Quarterback Terrelle Pryor needs to rebound from his panicky showing against the Kansas City Chiefs before the Raiders' bye week. Pryor was under tremendous pressure as the Raiders' offensive line collapsed against the Chiefs' pass rush, but he also made it worse by trying to do too much, reverting to the erratic play that kept him on the bench earlier.
Pryor is much better than that. He showed in earlier games that he can play under control and be an effective quarterback. He needs to go back to that, starting Sunday against the Pittsburgh Steelers at O.co Coliseum.
Offensive coordinator Greg Olson needs to get fullback Marcel Reece involved. Reece has been a great weapon in the recent past because, with his speed, he can be either an effective runner or a great target for deep passes coming out of the backfield, but he's hardly been a factor this year.
The offensive line is still a work in progress but everything went wrong in the Kansas City loss, with two linemen lost to injury. So much of offensive line play is teamwork, and that suffers greatly with injuries. A healthy O-line working together should be a big improvement.
The best part of the Raiders this season has been the young defense, playing hard all the way, a welcome change from overpaid, underproducing veterans like Richard Seymour and Tommy Kelly. The pass rush has been strong all season.
Everybody knows that Al Davis left behind a mess when he died. The salary structure was totally out of whack, and the Raiders had serious salary cap problems. General manager Reggie McKenzie had to dump players, some of them good, most not, just to get the salary structure under control and to meet the demands of the salary cap.
That seems obvious, but the media criticism of McKenzie and second-year coach Dennis Allen has been unrelenting.
Perhaps I'd be the same but I remember that Bill Walsh was 2-14 in his first season and just 6-10 in his second season because he inherited a terrible team. In his third season, the 49ers won a Super Bowl, and Walsh won two more and built the team that won a fourth Super Bowl. Jimmy Johnson was 1-15 in his first year as Dallas Cowboys coach, but followed with three Super Bowl champions in four years.
I'm not expecting McKenzie and Allen to win a string of Super Bowls, but I think they'll put out good teams. Give them a chance.

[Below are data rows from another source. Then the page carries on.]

{"compound": "Hf₃Co₂Ga₄", "space_group": "P-6, hexagonal", "system": "tin on the gallium site (9-fold site), 8.33% Sn-doped", "method": "vdW-DF2", "density of states within about 0.4 eV of the Fermi level [states/eV per atom]": 0.485}
{"compound": "Mo₃Cr", "space_group": "Pm-3n, cubic", "system": "neutral molybdenum vacancy defect, 32 atoms/cell", "method": "r2SCAN+SOC", "density of states within about 0.4 eV of the Fermi level [states/eV per atom]": 0.749}
{"compound": "NbV₃Te₈", "space_group": "R-3m, rhombohedral", "method": "r2SCAN+D3(BJ)", "density of states within about 0.4 eV of the Fermi level [states/eV per atom]": 0.590, "spin polarisation near the Fermi level [%]": 48.18, "largest spin moment on one atom [μB]": 1.692}
{"compound": "Si5C", "space_group": "Cmc21", "system": "neutral C vacancy, 60-atom cell", "method": "DFT (LDA)", "density of states within about 0.4 eV of the Fermi level [states/eV per atom]": 0.085}
{"compound": "Ge₃Bi₂S₆", "space_group": "Cm, monoclinic", "system": "arsenic on the sulfur site (site 3 of 6), substituted fraction x = 1/18", "method": "hybrid DFT (HSE06)", "density of states within about 0.4 eV of the Fermi level [states/eV per atom]": 0.128}
{"compound": "YPt₂B₂C (yttrium platinum borocarbide)", "space_group": "I4/mmm, tetragonal", "method": "vdW-DF2", "density of states within about 0.4 eV of the Fermi level [states/eV per atom]": 0.333}
{"compound": "CuHf2Bi3", "space_group": "P-4m2", "system": "neutral Bi vacancy (5-fold site), 24-atom cell", "method": "r2SCAN+SOC", "density of states within about 0.4 eV of the Fermi level [states/eV per atom]": 0.499}
{"compound": "Ca₃Ag₆Sn₄Si₂", "space_group": "C2/m, monoclinic", "method": "HISS", "density of states within about 0.4 eV of the Fermi level [states/eV per atom]": 0.275}
{"compound": "CaMg₆Y", "space_group": "P4/mmm, tetragonal", "system": "zinc on the magnesium site (site 1 of 2), substituted fraction x = 1/24", "method": "DFT (r2SCAN)", "density of states within about 0.4 eV of the Fermi level [states/eV per atom]": 0.680}
{"compound": "IrO₂ (iridium(IV) oxide)", "space_group": "P4₂/mnm, tetragonal", "system": "selenium on the iridium site, 12.5% Se-doped", "method": "optB86b-vdW", "density of states within about 0.4 eV of the Fermi level [states/eV per atom]": 0.473}
{"compound": "Sr₂AgCu₃P₄", "space_group": "P-4m2, tetragonal", "method": "DFT-PBEsol", "density of states within about 0.4 eV of the Fermi level [states/eV per atom]": 0.335}
{"compound": "ordered In₀.₅Al₀.₅S", "space_group": "I4/mcm, tetragonal", "system": "neutral sulfur vacancy defect, 32 atoms/cell", "method": "DFT (LDA)", "density of states within about 0.4 eV of the Fermi level [states/eV per atom]": 0.149}
{"compound": "ordered Zr₁.₅Ti₀.₅B", "space_group": "Cm, monoclinic", "method": "DFT-PBEsol", "density of states within about 0.4 eV of the Fermi level [states/eV per atom]": 0.806, "shear modulus (Hill average) [GPa]": 75.42, "Young's modulus (Hill average) [GPa]": 190.6, "highest zone-centre vibration of the computed cell [cm⁻¹]": 655.2, "energy of mixing from Zr2B and Ti2B in the C2/m structure [meV/atom]": 36.37, "Poisson's ratio (Hill average)": 0.263}
{"compound": "W₂RhAl₅", "space_group": "P4/mmm, tetragonal", "method": "DFT-PBEsol", "density of states within about 0.4 eV of the Fermi level [states/eV per atom]": 0.608}
{"compound": "PtZn₂Al", "space_group": "P6₃/mmc, hexagonal", "system": "tin on the aluminum site, substituted fraction x = 1/8", "method": "GAM", "density of states within about 0.4 eV of the Fermi level [states/eV per atom]": 0.240}
{"compound": "Sc₄Rh₂CoPd", "space_group": "R-3m, rhombohedral", "method": "r2SCAN+rVV10", "remark": "doubtful: a missing or small moment may come from starting with too little spin, or none", "density of states within about 0.4 eV of the Fermi level [states/eV per atom]": 0.553}
{"compound": "Mg₂FePd₉", "space_group": "P4/mmm, tetragonal", "system": "neutral iron antisite on the palladium site (site 1 of 4), 48 atoms/cell", "method": "DFT-PBEsol", "density of states within about 0.4 eV of the Fermi level [states/eV per atom]": 0.836, "spin polarisation near the Fermi level [%]": -13.44, "net spin moment of the cell [μB]": 18.93, "largest spin moment on one atom [μB]": 3.154}
{"compound": "CaAgF₄", "space_group": "I4/mcm, tetragonal", "method": "AM05", "remark": "doubtful: the average over energy may be far from the value at the Fermi level itself, and can even change the other way", "density of states within about 0.4 eV of the Fermi level [states/eV per atom]": 0.441}
{"compound": "Mg₄GaSn", "space_group": "P4/mmm, tetragonal", "method": "hybrid DFT (HSE06)", "density of states within about 0.4 eV of the Fermi level [states/eV per atom]": 0.300}
{"compound": "CoCuAl₄", "space_group": "P3m1, trigonal", "system": "gallium on the aluminum site (next to 9 Al and 3 Cu), substituted fraction x = 1/16", "method": "DFT (r2SCAN)", "density of states within about 0.4 eV of the Fermi level [states/eV per atom]": 0.395, "spin polarisation near the Fermi level [%]": -22.60, "net spin moment of the cell [μB]": 3.645, "largest spin moment on one atom [μB]": 1.048}
{"compound": "CsCl-type RhIn", "space_group": "Pm-3m, cubic", "system": "hafnium on the rhodium site, substituted fraction x = 1/16", "method": "hybrid DFT (HSE06)", "density of states within about 0.4 eV of the Fermi level [states/eV per atom]": 0.396}
{"compound": "Ba3Ti4O9", "space_group": "R-3m", "method": "SCAN", "density of states within about 0.4 eV of the Fermi level [states/eV per atom]": 0.332, "spin polarisation near the Fermi level [%]": 57.17, "largest spin moment on one atom [μB]": 0.847}
{"compound": "LaPdZn", "space_group": "Pnma, orthorhombic", "method": "DFT-PBEsol", "density of states within about 0.4 eV of the Fermi level [states/eV per atom]": 0.657}
{"compound": "YCu₄P₂", "space_group": "P4₂/mnm, tetragonal", "method": "hybrid DFT (HSE06)", "density of states within about 0.4 eV of the Fermi level [states/eV per atom]": 0.214}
Computed values

| compound | symmetry | case | theory | result | expt. |
|---|---|---|---|---|---|
| rhombohedral As4 Ga1 In3 | R3m, #160 | - | GGA-PBEsol | cell volume per atom 27 A^3/atom | - |
| orthorhombic As2 Ga2 In2 P1 Sb1 | Pmm2, #25 | [001] axis strained uniaxially by +1.6% | revPBE+D3(BJ) | cell volume per atom 26 A^3/atom | - |
| monoclinic Co1 Ge4 Ni1 Pd2 | Pm, #6 | at 6 GPa | LDA | cell length a 5.462 Å; unit-cell edge length b 3.350 Å; c lattice constant 5.926 Å; crystallographic density D_x 9.509 g cm⁻³; average nearest-neighbor distance ⟨d_NN⟩ 2.349 Å; shortest Co nearest-neighbour distance 2.335 Å | - |
| cubic TiTe2 (titanium ditelluride) | Fd-3m, #227 | using the SnTe2 cell parameters | HSE | computed bandgap 0.0 eV | unstrained TiTe2 (P-3m1): band gap 0 eV (metallic, no gap) |
| monoclinic Fe3 Ni2 Pd1 | C2/m, #12 | +2% (001) biaxial strain | r²SCAN | DOS within ~0.2 eV of E_F 0.706 states/eV per atom; spin polarisation of the electronic states near the Fermi level -62.95 %; largest atomic spin magnetic moment 3.053 Bohr magnetons | - |
| trigonal C8 Pb1 Si7 | P3m1, #156 | at 20 GPa | GGA-PBEsol | cell length a 3.059 Å; c lattice constant 20.27 Å; crystallographic density D_x 5.053 g cm⁻³; average nearest-neighbor distance ⟨d_NN⟩ 1.850 Å; shortest Pb nearest-neighbour distance 2.075 Å; longest Pb bond length in the first coordination shell 2.197 Å | - |
| trigonal Ba1 Ca2 F6 | P-3m1, #164 | ordered P3m1 structure with 17% unlike-atom pairs | PET-MAD-S 1.6+D3(BJ) (machine-learned potential) | formation energy -4.2 eV per atom | - |
| hexagonal Co2 K1 Zn9 | P6/mmm, #191 | - | LDA | DOS within ~0.4 eV of E_F 0.532 states/eV per atom | - |
| trigonal Bi4 Cd1 Te7 | P-3m1, #164 | at 4 GPa | B3LYP | computed minimum direct band gap 1.026 eV | - |
| rhombohedral B1 Cr2 La1 O6 | R32, #155 | +2.25% shear, axes [1-100] and [0001] | HSE | computed minimum direct band gap 3.944 eV; largest atomic spin magnetic moment 2.805 Bohr magnetons | - |
| rhombohedral Hf2 Mo1 N4 Ti1 | R3m, #160 | +0.75% (11-20) biaxial strain | GGA-PBE | DOS within ~0.2 eV of E_F 0.464 states/eV per atom; elastic strain energy 1.570 meV per atom; average in-plane stress (tensile positive) 3.439 GPa | - |
| cubic CsBr (cesium bromide) | Pm-3m, #221 | using the CsCl cell parameters | GGA-PBE | isotropic shear modulus μ (Hill approximation) 15.26 GPa; Young's modulus E in the Hill approximation 39.41 GPa; stiffness matrix element C11 49.36 GPa; stiffness matrix element C12 22.58 GPa; stiffness matrix element C44 16.65 GPa | unstrained CsBr (CsCl type, Pm-3m): C11 30.63 GPa (single crystal, 298 K, adiabatic); unstrained CsBr (Pm-3m): shear modulus 8.8 GPa, Young's modulus 22 GPa, C12 7.8 GPa (single crystal, 298 K, adiabatic); unstrained CsBr (cubic, Pm-3m): C44 7.49 GPa (single crystal, 298 K) |
| tetragonal Al3 As2 P1 | I-4m2, #119 | - | GGA-PBEsol | cell volume per atom 22 A^3/atom | - |
| tetragonal O5 Rb2 Sn2 | P4/mmm, #123 | [100] axis strained uniaxially by -2.4% | SevenNet-0 (machine-learned potential) | cell volume per atom 17 A^3/atom | - |
| monoclinic Al1 In4 P4 Sb1 | Cm, #8 | - | SevenNet-0 (machine-learned potential) | cell volume per atom 27 A^3/atom | - |
| rhombohedral Y2O3 (yttrium oxide) | R-3c, #167 | - | GGA-PBEsol | crystallographic density D_x 5.253 g cm⁻³; average nearest-neighbor distance ⟨d_NN⟩ 2.224 Å; cell length a 5.753 Å; c lattice constant 14.94 Å; ⟨d⟩ from the Y site to its 6 NNs 2.279 Å | Y2O3 (cubic, Ia-3): density 5 g/cm³ (theoretical density, X-ray and pycnometer) |
| NbVC | P4/nmm | - | LAK | computed bandgap 0.0 eV | - |
| TaNbO4 | Cmmm | at 12 GPa | GGA-PBEsol | longest O bond length in the first coordination shell 2.046 Å; volume change -4.100 % | - |
| wurtzite SiGe | P63mc | +3% biaxial strain in the (0001) plane | PBE0 | computed bandgap 1.2 eV | Si0.5Ge0.5 (alloy, amorphous): optical gap 1.43 eV (film, hydrogenated a-Si,Ge:H, about 50 at.% Ge, magnetron sputtered, Tauc plot) |
| orthorhombic Ge7 Si1 | Amm2, #38 | +2.25% shear, axes [001] and [100] | GGA-PBE | lowest optical-branch frequency at the BZ center (negative for an imaginary mode) 58.81 1/cm | - |
| orthorhombic Hf2 Si4 Ta1 V1 | Pmmm, #47 | - | PET-MAD-S 1.6 (machine-learned potential) | formation energy -0.3 eV per atom | - |
| cubic Cd1 O4 Sn3 | Pm-3m, #221 | - | PET-OMat-S (machine-learned potential) | bulk modulus K 90 GPa | - |
| alpha-gallium nitride | - | +1.5% (0001) biaxial strain | GGA-PBE | out-of-plane strain ε_⊥ for the (0001) orientation -0.655 % | - |
| trigonal Nb2 W1 | P-3m1, #164 | +1% (0001) biaxial strain | LDA | computed bandgap 0.0 eV | - |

Overall, I like what McKenzie has done, and I think Allen has been learning on the job, too. McKenzie's one misstep was signing quarterback Matt Flynn, but he cut his losses and dropped Flynn early this season. I wish Davis had pulled the plug on JaMarcus Russell that quickly.
The Raiders have a favorable upcoming schedule, with five straight games against teams with losing records. They won't be in the playoffs, but they're on the way back. Next year should be the breakout year and, hopefully, the end of the media negativity.